I am thinking about the following linear algebra problem: $$ Ax = b $$ where $A$ is an $n$ by $n$ positive semi-definite matrix, in particular, it is rank $n-1$ with null space span$\{e=(1,1,\ldots,1)^\top\}$. We assume that $b$ is in the range of $A$ and we are looking for a solution $x$ in the range of $A$. The solution is unique.
I would like to assume that the Cholesky decomposition is given: $$ A = CC^\top$$ where $C$ is lower triangular matrix. Because $A$ is rank $n-1$, the right bottom most entry of $C$ will satisfy that $C(n,n)=0$.
The new system I get is now $$ CC^\top x = b$$ if we let $z=C^\top x$ and consider $Cz = b$, we can find first $n-1$ entries of $z$ by a lower triangular solve. The last entry of $z$ has to be zero because $C^\top$ is upper triangular and $C^\top(n,n) = 0$.

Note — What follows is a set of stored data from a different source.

LiBS2 (lithium metathioborate) in I-42d
functional: DFT (r2SCAN)
net magnetic moment: 0.00 μB/atom

NaMgIn2 in P4/mmm
functional: DFT (r2SCAN)
net magnetic moment: 0.00 μB/atom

BeZnS<sub>2</sub>(010) surface [Pmn2<sub>1</sub>], 7.2 Å film | r²SCAN | γ<sub>surf</sub>: 0.61 J/m2
ScInS<sub>2</sub>(11-20) surface [R-3m], 7.4 Å film | PET-OMAD-S (machine-learned potential) | γ<sub>surf</sub>: 0.64 J/m2
MnAuAg [I4mm], (110) surface, 7.1 Å film | PET-OMat-S (machine-learned potential) | γ<sub>surf</sub>: 0.92 J/m2
Cu2CdSiSSe3 [Cm], (010) surface, 8.0 Å film | GGA-PBEsol | γ<sub>surf</sub>: 0.53 J/m2
ScTiCo<sub>2</sub>(110) surface [Fm-3m], 8.5 Å film | GGA-PBEsol | γ<sub>surf</sub>: 1.79 J/m2
Ru<sub>3</sub>Ir<sub>2</sub>NiAl<sub>2</sub>(110) surface [P4/mmm], 3.9 Å film | HSE06 (remark: doubtful: it includes the strain energy of another functional's geometry) | γ<sub>surf</sub>: 2.77 J/m2
NaAgC<sub>2</sub>(110) surface [P4/mmm], 13.1 Å film | PET-OMAD-S (machine-learned potential) | γ<sub>surf</sub>: 0.16 J/m2
BiSb3Te6 [P21/m], (010) surface, 8.5 Å film | HISS (remark: doubtful: it includes the strain energy of another functional's geometry) | γ<sub>surf</sub>: 0.16 J/m2
Ga<sub>3</sub>Al<sub>3</sub>Sb<sub>2</sub>PAs<sub>3</sub>(010) surface [Cm], 18.4 Å film | HSE06 | γ<sub>surf</sub>: 0.63 J/m2
Hf<sub>4</sub>NbN<sub>4</sub>(001) surface [I4/m], 4.5 Å film | r²SCAN | γ<sub>surf</sub>: 1.83 J/m2
BaCuGa<sub>3</sub>(100) surface [I4mm], 6.6 Å film | PET-OMat-S (machine-learned potential) | γ<sub>surf</sub>: 0.63 J/m2
Ti<sub>6</sub>Ni<sub>7</sub>(10-11) surface [R-3m], 8.1 Å film | r²SCAN | γ<sub>surf</sub>: 2.48 J/m2
ordered CdSe<sub>0.5</sub>Te<sub>0.5</sub>(010) surface [Pmc2<sub>1</sub>], 7.7 Å film | vdW-DF3-opt1 (remark: doubtful: it includes the strain energy of another functional's geometry) | γ<sub>surf</sub>: 0.32 J/m2
TaNb<sub>2</sub>Mn<sub>3</sub>(110) surface [P4/mmm], 4.3 Å film | HSE06 (remark: doubtful: it includes the strain energy of another functional's geometry) | γ<sub>surf</sub>: 1.68 J/m2
IrCo [P-6m2], (11-20) surface, 7.9 Å film | LDA (remark: doubtful: it includes the strain energy of another functional's geometry) | γ<sub>surf</sub>: 3.32 J/m2
Mn<sub>6</sub>Co<sub>5</sub>Ni(001) surface [Immm], 18.0 Å film | MEAM (force field) | γ<sub>surf</sub>: 1.48 J/m2
Ca<sub>2</sub>AsI(11-20) surface [R-3m], 10.8 Å film | r2SCAN+rVV10 | γ<sub>surf</sub>: 0.86 J/m2
RuIr<sub>3</sub>(111) surface [Pm-3m], 11.0 Å film | GGA-PBEsol | γ<sub>surf</sub>: 2.81 J/m2
AgAl<sub>3</sub>(100) surface [Pmmn], 7.3 Å film | EAM (force field) | γ<sub>surf</sub>: 1.08 J/m2
Nb<sub>8</sub>V<sub>2</sub>Mo(100) surface [C2/m], 7.5 Å film | HSEsol (remark: doubtful: it includes the strain energy of another functional's geometry) | γ<sub>surf</sub>: 2.85 J/m2
MoAl<sub>4</sub>(100) surface [I4/m], 6.5 Å film | TM (remark: doubtful: it includes the strain energy of another functional's geometry) | γ<sub>surf</sub>: 2.24 J/m2
Hf<sub>6</sub>In<sub>2</sub>N(0001) surface [P-3m1], 5.1 Å film | GGA-PBEsol | γ<sub>surf</sub>: 1.84 J/m2
Co2PtNi3 [Amm2], (010) surface, 7.7 Å film | PET-OMat-S (machine-learned potential) | γ<sub>surf</sub>: 2.25 J/m2
Mg<sub>2</sub>Pb<sub>2</sub>SnS<sub>5</sub>(11-20) surface [R3m], 5.9 Å film | r2SCAN+rVV10+SOC (remark: doubtful: it includes the strain energy of another functional's geometry) | γ<sub>surf</sub>: 0.67 J/m2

My problem is how do we do the next step, that is to find $x$ such that $e^\top x = 0$ and that $$ C^\top x = z$$ Of course this can be solved by adding the equation $e^\top x = 0$ into the linear system. But is there a good way where we can exploit the upper triangular property of $C^\top$? If possible, I would also assume that $C$ is sparse, it would be better if we could exploit the sparsity as well.
I found an easy way to do it. I can simply solve the system $$ C^\top y = z$$ By assuming $y(n) = 0$, I can obtain a unique solution $y$ via upper triangular solve. The difference between $x$ and $y$ satisfies that $$ C^\top (x-y) = 0$$ therefore it lives in the null space of $C^\top$, i.e. the span of $e$. That means $$ x-y = c e$$ Notice that $e^\top x = 0$, we must have $$ e^\top(x-y) = -e^\top y = c e^\top e = cn $$ so $c = mean(y)$, we can easily see that $$ x = y - \bar{y} e $$ where $\bar{y}$ is the average of $y$.